Geothermal? Bring It On Geothermal Deserves a Starring Role in a Renewable Energy Future

Often called “the forgotten renewable,” geothermal power, which draws heat from deep beneath the earth’s surface and converts it into electricity, is an underutilized resource with huge potential. In May, a coalition of trade and business associations from the U.S., Europe, Canada, Chile and Australia signed an international agreement to promote geothermal power. The aim is to eventually generate 300,000 megawatts globally, enough to power some 300 million homes in the U.S.

Geothermal Power
The Nesjavellir Geothermal Power Station in Þingvellir, Iceland. Credit: Scott Ableman, FlickrCC

Geothermal is often not recognized by policies around the world,” says Karl Gawell, executive director of the Geothermal Energy Association. In the U.S., fossil fuels received about $40 billion in funds from the Department of Energy, nuclear $85 billion, and renewable only $17 billion from 1948 to 2007. And solar and wind have received more tax incentives than geothermal, making it doubly overlooked. The new International Geothermal Business Coalition aims to change that. “We can facilitate the growth of geothermal as a global energy player,” says Philippe Dumas, manager of the European Geothermal Energy Council. At a time when “international policies are becoming an important energy driver,” says Gawell, it’s important “to make sure that geothermal is included.”

The coalition is also working to share research and development, exchange information and develop new technology.

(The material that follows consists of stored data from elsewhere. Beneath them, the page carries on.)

Source of all values: a machine-learned model estimating the named method's output, not calculations or measurements. Some random noise has been added.

Evaluating the binding energy (positive if they attract) (between neutral defects) for Cl on Ge's site next to interstitial vanadium in diamond-cubic Ge (Fd-3m) with estimated hybrid DFT (HSE06) gives about 2.3 eV.
At the estimated hybrid DFT (HSE06) level, the E_bind (neutral defects, energy released on pairing) for Se on Si's site next to interstitial Cu in diamond cubic Si (Fd-3m) is 0.0 eV.
Here the binding energy (positive if they attract) (between neutral defects) for substitutional aluminum paired with an interstitial nickel atom in germanium is given by estimated hybrid DFT (HSE06) as 1.3 eV.
With estimated hybrid DFT (HSE06), the total binding energy (energy released on assembling the neutral cluster from isolated neutral defects) for the vacancy-centred Zn2Te2V cluster in diamond cubic Si (Fd-3m) is 9.94 eV.
The value we adopt for the estimated hybrid DFT (HSE06) trap binding energy (last interstitial only, all species neutral, positive if trapped) of an extra Zr atom between lattice sites added to a vacancy decorated with four Al on adjacent substitutional sites in α-germanium is 1.5 eV.
If you need the E_bind for neutral defects (energy released on pairing) for the Sr(Si)–O(i) pair in Si (elemental silicon), estimated hybrid DFT (HSE06) gives 1.4 eV.
With estimated hybrid DFT (HSE06), the association energy for neutral defects (> 0 is attractive) for the complex formed by an oxygen interstitial and a zinc interstitial in zinc-blende SiGe (an ordered alloy) is 0.8 eV.
Method: estimated hybrid DFT (HSE06); property: binding energy (positive if they attract) (between neutral defects); structure: chromium on a lattice site adjacent to chromium on a lattice site in diamond cubic Si; value: 2.0 eV.
If estimated hybrid DFT (HSE06) is used for a pair made of substitutional bromine and a lithium interstitial defect (Br_Si–Li_i) in diamond cubic Si, the resulting pair binding energy for neutral defects (energy released on pairing) is 0.8 eV.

Gawell traces geothermal’s neglect to its outdated past, when it worked only in areas near tectonic faults that generated serious heat. Today’s technology is able to draw energy from medium and low temperature resources. Iceland has long relied on geothermal for its electricity, and Indonesia, Australia and Turkey are now developing this clean power source. Says Dumas: “Geothermal will be instrumental in constructing long-term energy scenarios for 2050.”